What remains to be analysed is the fact that the Albanian electorate has played a pivotal role in the presidential elections. SDSM accusations directed at the DPA that they forged the results hinge on the "argument" that more Albanians voted for Trajkovski in the second round than for the Albanian candidates - Muharem Nexhipi (DPA) or Muhamed Halili (PDP) - in the first round.


The SDSM argue that it is improbable that Albanians would vote in such large numbers for a Macedonian candidate. But for anyone who watched television coverage of the December 5 elections which showed the elderly, women and even the sick arriving at the polling stations it is clear the SDSM have failed to grasp that something new is taking place in Macedonia.


With the high level of support for Trajkovski, Albanian voters have demonstrated they no longer trust the SDSM, the party of preference over the past eight or nine years (when no Albanian candidate was on offer).


SDSM claims of vote rigging have backfired. Insufficient evidence has been provided to authenticate the allegations. All observers, including the ambassadors of the EU countries in Skopje, ruled that the December 5 elections were fairer than previous rounds, despite some irregularities.


What makes these elections special is the fact that Macedonians and Albanians in Macedonia jointly elected their president for the first time in their joint history. This is undoubtedly a valuable achievement, which the SDSM allegedly strove to accomplish but never realised.

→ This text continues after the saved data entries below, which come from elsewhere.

Calculated properties

PET-OMat-S (machine-learned potential) gives CoRuNi$_2$Si$_4$ in P4mm (remark: without LO-TO splitting) a highest Γ-point phonon frequency of 410 1/cm. HSE06 hybrid DFT predicts that K$_2$CdGeSe$_3$S in Cm has a cell parameter a of 6.811 angstrom, a b lattice parameter of 11.38 angstrom, a length of lattice vector c of 6.635 angstrom, a D$_{calc}$ of 3.995 g/cc and an average nearest-neighbor distance of 2.594 angstrom. In the lab, BaFe4O7 (P63/m) shows a volume of 13.27 Å³/atom (diffraction). SevenNet-0 (machine-learned potential) gives BaFe$_4$O$_7$ in P6$_3$/m (remark: not the ground state) an average volume per atom of 14.0 Å3/atom. vdW-DF gives CaCoIn2 in Cmcm (on the lattice of CaIrIn2) a near-Fermi-level density of states (DOS, window half-width ≈ 0.2 eV) of 0.842 states/eV per atom. PBEsol+D3(BJ) gives C$_{20}$H$_{14}$N$_2$S$_6$ in P2$_1$/c (at a pressure of 3 GPa) a theoretical energy band gap of 0.54 eV. DFT (PBEsol) gives RbKAuP in P2$_1$/m a direction-averaged hole mass m$_h$ (harmonic mean) of 1.402 m_e. PBEsol+SOC predicts that CoPtNi3Al3 in P4mm has a near-Fermi-level density of states (DOS, window half-width ≈ 0.2 eV) of 0.666 states/eV per atom. DFT (PBEsol) gives ZrTa$_6$C$_7$ in C2/m (+3% biaxial strain parallel to (001), zero out-of-plane strain) a near-Fermi-level density of states (DOS, window half-width ≈ 0.4 eV) of 0.317 states/eV per atom, an E$_{strained}$ − E$_{unstrained}$ of 45.70 meV/atom and a half-trace of the in-plane stress tensor (compression negative) of 20.44 GPa. DFT (PBEsol) gives Fe$_5$Zn$_4$Si in P4/mmm (remark: without LO-TO splitting) a highest Γ-point phonon frequency of 361 1/cm. r2SCAN meta-GGA gives Ta$_7$Cu$_6$ in R$\bar{3}$m (biaxial ε$_∥$ = +0.5%, (0001) plane) a cell parameter a of 4.986 angstrom, a length of lattice vector c of 27.24 angstrom, a D$_{calc}$ of 14.00 g/cc, an average nearest-neighbor distance of 2.579 angstrom, a shortest center-to-vertex distance in the Cu coordination polyhedron of 2.449 angstrom and a longest Cu–neighbour distance in the first coordination sphere of 3.022 angstrom. r2SCAN+D3(BJ) predicts that C$_4$H$_{12}$Br$_6$O$_4$Ta$_2$ in P$\bar{1}$ (at a pressure of 1 GPa) (remark: doubtful) has an electron effective mass m* of 6.62 m_e. DFT (PBEsol) gives VTa$_8$ in I4/mmm (remark: without LO-TO splitting) a highest Γ-point phonon frequency of 205 1/cm. DFT (PBEsol) gives CuNbO$_3$ in P2$_1$/c (biaxial ε$_∥$ = +1%, (001) plane) a strong-absorption onset (α = 10 μm⁻¹) of 1.500 eV, a R(589 nm) of 36.99 %, a real part of the complex refractive index at 589 nm of 3.316, an imaginary refractive index (589 nm) of 1.556, a real part of the complex refractive index at 193 nm of 1.851 and an imaginary refractive index (193 nm) of 1.451. r2SCAN+SOC predicts that Zr$_2$Cu$_2$GeSiSb$_2$ in P$\bar{4}$m2 has a formation energy per atom of -0.45 eV per atom. r2SCAN+D3(BJ)-ATM predicts that C$_6$H$_2$B$_2$Cl$_2$O$_4$ in P$\bar{1}$ (at a pressure of 2 GPa) has a theoretical energy band gap of 3.46 eV. HSE06 hybrid DFT gives Hf$_6$MoCu in Pmmm a near-Fermi-level density of states (DOS, window half-width ≈ 0.2 eV) of 0.860 states/eV per atom.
First-principles data

crystal & symmetry & system & functional & remark & result \\
\hline
Y2FeCo3 intermetallic & P63/mmc & (10-10) surface, 4.4 Å film & LDA+SOC & - & N(E) within ~0.2 eV of EF 1.386 states/eV per atom; maximum spin magnetic moment on a single atom 2.271 Bohr magnetons; largest magnitude of the atomic orbital moment μL 0.114 Bohr magnetons \\
Ca2Ag intermetallic & Pnma & neutral Ca on the Ag site, 24-atom cell & r2SCAN & - & average outward displacement of the defect's nearest neighbors 0.213 Å; greatest distance moved by any host atom 0.357 Å \\
TiNi2Al intermetallic & P63/mmc & neutral Ti on the Ni site, 32-atom cell & r2SCAN & - & average outward displacement of the defect's nearest neighbors 0.092 Å; greatest distance moved by any host atom 0.324 Å \\
tantalum molybdenum selenide (TaMo3Se8) & Pm & - & MACE-MPA-0 (machine-learned potential) & doubtful: it includes the strain energy of another functional's geometry & ΔEf -0.70 eV per atom \\
iridium palladium arsenide (IrPd3As8) & R-3 & - & HISS & - & N(E) within ~0.4 eV of EF 0.262 states/eV per atom \\
francium magnesium fluoride (Fr2MgF4) & I4/mmm & (100) surface, 8.4 Å film & HSE06 & - & calculated minimum direct band gap 6.318 eV \\
lutetium copper oxide (LuCuO3) & Pnma & - & MACE-MPA-0 (machine-learned potential) & - & bulk modulus B0 102 GPa \\
VNiGa intermetallic & I4mm & (110) surface, 11.3 Å film & r2SCAN & - & surface energy γ 1.96 J m-2 \\
TaTi3C4 & Pm-3m & neutral C interstitial, 32-atom cell, from the pure elements & LAK & doubtful: it includes the strain energy of another functional's geometry & defect formation energy 4.70 eV \\
zinc vanadium oxide (ZnVO3) & Cmcm & (010) surface, 20.3 Å film & r²SCAN+rVV10 & - & E_vac − E_CBM 4.33 eV \\
(110)-oriented Ag2Mn2AsS6 surface & C2/m & 10.1 Å film & r2SCAN & not the ground state; doubtful & work function 4.97 eV \\
NaH3O2 & Pbca & neutral vacancy on the H sublattice (site 3 of 3), 48-atom cell, from the pure elements & HSE06+D3(BJ) & doubtful: it includes the strain energy of another functional's geometry & defect formation energy 3.34 eV \\
(11-20)-oriented AlCdSbS surface & R3m & 4.3 Å film & HSE06 & - & calculated Eg 2.87 eV \\
Co3Ni8 intermetallic & C2/m & - & EAM (force field) & - & softest optical mode frequency at q = 0 (negative if unstable) 108.2 cm-1 \\
magnesium cadmium zinc oxide (MgCdZnO3) & C2/m & neutral Zn on the Cd site, 36-atom cell, from the pure elements & AM05 & doubtful: it includes the strain energy of another functional's geometry & defect formation energy -0.71 eV \\
(001)-oriented Sn3AsTe2 surface & C2/m & 6.6 Å film & vdW-DF3-opt1 & - & N(E) within ~0.2 eV of EF 0.448 states/eV per atom \\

Computed values

clean Ru(0001), reaction [C5H6O2]H* + Hf(NMe2)4 → [C5H6O2]Hf(NMe2)3* + HNMe2 (Hf(NMe2)4 = tetrakis(dimethylamido)hafnium) at a full inhibitor layer of acetylacetone (enol) (bound by Hacac → C5H7O2* + ½ H2; 2.5 per nm²), less one molecule per cell,, A = 1.57 nm², P = 10 Pa | transition-state theory on rev-vdW-DF2//r2SCAN+rVV10 (remark: not checked against measurements; a higher saddle may lie on the way; an unconfirmed saddle; the separated products may be too high; with estimated vibrations) | log10 of the net rate per site in s⁻¹, ignoring competing reactions (150 °C): 1.1 | log10 of the net rate per site in s⁻¹, ignoring competing reactions (250 °C): -0.4 | log10 of the net rate per site in s⁻¹, ignoring competing reactions (350 °C): -1.4
amorphous InGaZnO4 (cooled at 3 K/ps), In atom (neighbours O at 2.09, 2.09, 2.13, 2.14 and 2.21 Å; nearest metal Ga at 3.04 Å; 5.07 Å from the defect) at an O vacancy (charge +1; the missing O was bonded to 3 In and 1 Zn; nearest metals In at 2.1 Å, Zn at 2.2 Å, In at 2.6 Å, In at 3.1 Å and In at 3.3 Å) | HSE06 on r2SCAN geometries (remark: a learned potential made the glass; it may ionize in a larger cell; this form is never the stable one in HSE06) | net s spin on the atom (in its PAW sphere): 0.010 electrons | net p spin on the atom (in its PAW sphere): 0.003 electrons | net d spin on the atom (in its PAW sphere): 0.001 electrons
c-In$_{2}$O$_{3}$, Co incorporated on the In sublattice ($\mathrm{Co_{In}}$), charge 0, spin 2, on the In site with 6 O at a mean 2.18 Å, about S6 symmetry, nucleus: O with 1 Co at 2.06 Å and 3 In at 2.16 to 2.23 Å, 2.06 Å from the atom with the most spin, mean of 6 alike | HSE06 | isotropic ¹⁷O hyperfine coupling a: -12.4 MHz | axial ¹⁷O hyperfine coupling b (A∥ = a + 2b): -4.27 MHz | net spin on the atom (in its Voronoi cell): 0.114 electrons | net s spin on the atom (in its PAW sphere): 0.006 electrons | net p spin on the atom (in its PAW sphere): 0.095 electrons
hydroxylated α-cristobalite SiO$_{2}$(101) (single silanols, 4.9 OH/nm²), adsorbed product of the step In-O-H* + HfCl4 → In-O-HfCl3* + HCl (earlier: InMe3 binds at O-H and loses Me as CH4, then H2O replaces the grafted group's Me with OH, releasing CH4 (twice)), θ = 0.61 nm⁻² | r2SCAN on r2SCAN+rVV10 geometries (remark: the product may have lower forms) | shift of the vacuum level by the adsorbate (relative to the adsorbate-free surface): 0.25 eV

The SDSM's frustration that the VMRO and DPA have succeeded where they have failed provoked a series of accusations that have disturbed Macedonians a great deal. The SDSM has repeatedly alarmed the public with claims that the VMRO and the DPA have struck a deal to break up the country and hand over the territory to Bulgaria and Albania. The VMRO and DPA deny these allegations.


International observers have clearly understood the game the SDSM is playing and have lined up in support behind the co-operative relationship in the coalition government and the new "joint" presidency. What is especially good news is the fact that this co-operation is inter-ethnic.

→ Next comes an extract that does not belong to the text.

DD-r2SCANH with spin-orbit coupling gives CsAsO$_{3}$ (space group P2$_{1}$/c, no. 14) a difference between the lowest direct and fundamental band gaps (E$_{dir}$ − E$_{g}$) in DD-r2SCANH of 0.11 eV. DD-r2SCANH with spin-orbit coupling gives SrNb$_{3}$Br$_{9}$ (space group P$\bar{1}$, no. 2) a difference between the lowest direct and fundamental band gaps (E$_{dir}$ − E$_{g}$) in DD-r2SCANH of 0.03 eV. DD-r2SCANH with spin-orbit coupling predicts that CdGaON (space group Pca21) has a difference between the lowest direct and fundamental band gaps (E$_{dir}$ − E$_{g}$) in DD-r2SCANH of 0.00 eV. DD-r2SCANH with spin-orbit coupling predicts that Tl4TiO4 (space group P42/n) has a difference between the lowest direct and fundamental band gaps (E$_{dir}$ − E$_{g}$) in DD-r2SCANH of 0.00 eV. DD-r2SCANH with spin-orbit coupling gives YSbCl$_{3}$ (space group P$\bar{3}$, no. 147) a difference between the lowest direct and fundamental band gaps (E$_{dir}$ − E$_{g}$) in DD-r2SCANH of 0.00 eV. DD-r2SCANH with spin-orbit coupling predicts that LaCuI4 (space group P4/nbm) has a difference between the lowest direct and fundamental band gaps (E$_{dir}$ − E$_{g}$) in DD-r2SCANH of 0.00 eV. DD-r2SCANH with spin-orbit coupling predicts that MgSnN$_{2}$ (space group P$\bar{4}$m2, no. 115) has a difference between the lowest direct and fundamental band gaps (E$_{dir}$ − E$_{g}$) in DD-r2SCANH of 0.00 eV. DD-r2SCANH with spin-orbit coupling gives Cs5As3O10 (space group P41212) a difference between the lowest direct and fundamental band gaps (E$_{dir}$ − E$_{g}$) in DD-r2SCANH of 0.00 eV. DD-r2SCANH with spin-orbit coupling gives CuAl$_{3}$PN$_{5}$ (space group C222$_{1}$, no. 20) a difference between the lowest direct and fundamental band gaps (E$_{dir}$ − E$_{g}$) in DD-r2SCANH of 0.43 eV. DD-r2SCANH with spin-orbit coupling predicts that Ga2AlS4 (space group R-3m) has a difference between the lowest direct and fundamental band gaps (E$_{dir}$ − E$_{g}$) in DD-r2SCANH of 0.21 eV. DD-r2SCANH with spin-orbit coupling gives ZnBe4Se5 (space group Cmc21) a difference between the lowest direct and fundamental band gaps (E$_{dir}$ − E$_{g}$) in DD-r2SCANH of 0.40 eV. DD-r2SCANH with spin-orbit coupling predicts that CuP$_{2}$ (space group P2$_{1}$/c, no. 14) has a difference between the lowest direct and fundamental band gaps (E$_{dir}$ − E$_{g}$) in DD-r2SCANH of 0.03 eV. DD-r2SCANH with spin-orbit coupling predicts that AgInSnSe$_{2}$S$_{2}$ (space group Imma, no. 74) has a difference between the lowest direct and fundamental band gaps (E$_{dir}$ − E$_{g}$) in DD-r2SCANH of 0.02 eV. DD-r2SCANH with spin-orbit coupling gives Cs$_{2}$CuGaP$_{2}$ (space group P4$_{2}$/m, no. 84) a difference between the lowest direct and fundamental band gaps (E$_{dir}$ − E$_{g}$) in DD-r2SCANH of 0.00 eV. DD-r2SCANH gives LiAlC (space group R$\bar{3}$m, no. 166) a difference between the lowest direct and fundamental band gaps (E$_{dir}$ − E$_{g}$) in DD-r2SCANH of 0.90 eV. DD-r2SCANH with spin-orbit coupling gives Sr3PbSe4 (space group Cmcm) a difference between the lowest direct and fundamental band gaps (E$_{dir}$ − E$_{g}$) in DD-r2SCANH of 0.00 eV. DD-r2SCANH with spin-orbit coupling gives beta-ZnB4O7 a difference between the lowest direct and fundamental band gaps (E$_{dir}$ − E$_{g}$) in DD-r2SCANH of 0.20 eV. DD-r2SCANH with spin-orbit coupling gives InS (space group Pbca, no. 61) a difference between the lowest direct and fundamental band gaps (E$_{dir}$ − E$_{g}$) in DD-r2SCANH of 0.00 eV. DD-r2SCANH with spin-orbit coupling predicts that Ca$_{5}$TeS$_{4}$ (space group R$\bar{3}$m, no. 166) has a difference between the lowest direct and fundamental band gaps (E$_{dir}$ − E$_{g}$) in DD-r2SCANH of 1.18 eV. DD-r2SCANH with spin-orbit coupling gives CuAu-ordered InAlAs$_{2}$ (space group P$\bar{4}$m2, no. 115) a difference between the lowest direct and fundamental band gaps (E$_{dir}$ − E$_{g}$) in DD-r2SCANH of 0.00 eV. DD-r2SCANH with spin-orbit coupling gives Mg$_{4}$Se$_{3}$S (space group P$\bar{4}$3m, no. 215) a difference between the lowest direct and fundamental band gaps (E$_{dir}$ − E$_{g}$) in DD-r2SCANH of 0.00 eV. DD-r2SCANH with spin-orbit coupling predicts that ZnAl2SiP4 (space group I-42m) has a difference between the lowest direct and fundamental band gaps (E$_{dir}$ − E$_{g}$) in DD-r2SCANH of 0.00 eV. DD-r2SCANH predicts that Be$_{2}$SiC$_{2}$ (space group P4$_{2}$/nmc, no. 137) has a difference between the lowest direct and fundamental band gaps (E$_{dir}$ − E$_{g}$) in DD-r2SCANH of 0.21 eV. DD-r2SCANH with spin-orbit coupling gives LiYMgBN$_{3}$ (space group P3m1, no. 156) a difference between the lowest direct and fundamental band gaps (E$_{dir}$ − E$_{g}$) in DD-r2SCANH of 0.66 eV. DD-r2SCANH with spin-orbit coupling predicts that Y$_{2}$CdF$_{8}$ (space group P2$_{1}$/c, no. 14) has a difference between the lowest direct and fundamental band gaps (E$_{dir}$ − E$_{g}$) in DD-r2SCANH of 0.00 eV. DD-r2SCANH with spin-orbit coupling gives Sr$_{5}$MgAl$_{2}$(BO$_{3}$)$_{6}$ (space group R$\bar{3}$, no. 148) a difference between the lowest direct and fundamental band gaps (E$_{dir}$ − E$_{g}$) in DD-r2SCANH of 0.00 eV. DD-r2SCANH with spin-orbit coupling gives BeAu2O4 (space group P4/nmm) a difference between the lowest direct and fundamental band gaps (E$_{dir}$ − E$_{g}$) in DD-r2SCANH of 0.14 eV. DD-r2SCANH with spin-orbit coupling gives CuGaSi$_{2}$P$_{4}$ (space group I$\bar{4}$2m, no. 121) a difference between the lowest direct and fundamental band gaps (E$_{dir}$ − E$_{g}$) in DD-r2SCANH of 0.10 eV. DD-r2SCANH with spin-orbit coupling gives Ga5Al3GeO14 (space group R3) a difference between the lowest direct and fundamental band gaps (E$_{dir}$ − E$_{g}$) in DD-r2SCANH of 0.08 eV. DD-r2SCANH with spin-orbit coupling gives Cs$_{2}$BaCaH$_{6}$ (space group Fm$\bar{3}$m, no. 225) a difference between the lowest direct and fundamental band gaps (E$_{dir}$ − E$_{g}$) in DD-r2SCANH of 0.00 eV. DD-r2SCANH predicts that CsSmS$_{2}$ (space group P6$_{3}$/mmc, no. 194) (remark: 4f levels left out) has a difference between the lowest direct and fundamental band gaps (E$_{dir}$ − E$_{g}$) in DD-r2SCANH of 0.52 eV. DD-r2SCANH with spin-orbit coupling gives CdZnPBr (space group I2$_{1}$2$_{1}$2$_{1}$, no. 24) a difference between the lowest direct and fundamental band gaps (E$_{dir}$ − E$_{g}$) in DD-r2SCANH of 0.00 eV.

As far as "conspiracy theories" about the future division of the country are concerned, those have yet to be proven.


Meanwhile, it is clear to that the citizens of Macedonia who have accepted the principle of a multi-ethnic community have yet to realise it in practice. The election of Boris Trajkovski is perhaps the first concrete step in that direction.


Ibrahim Mehmeti is a journalist in Skopje.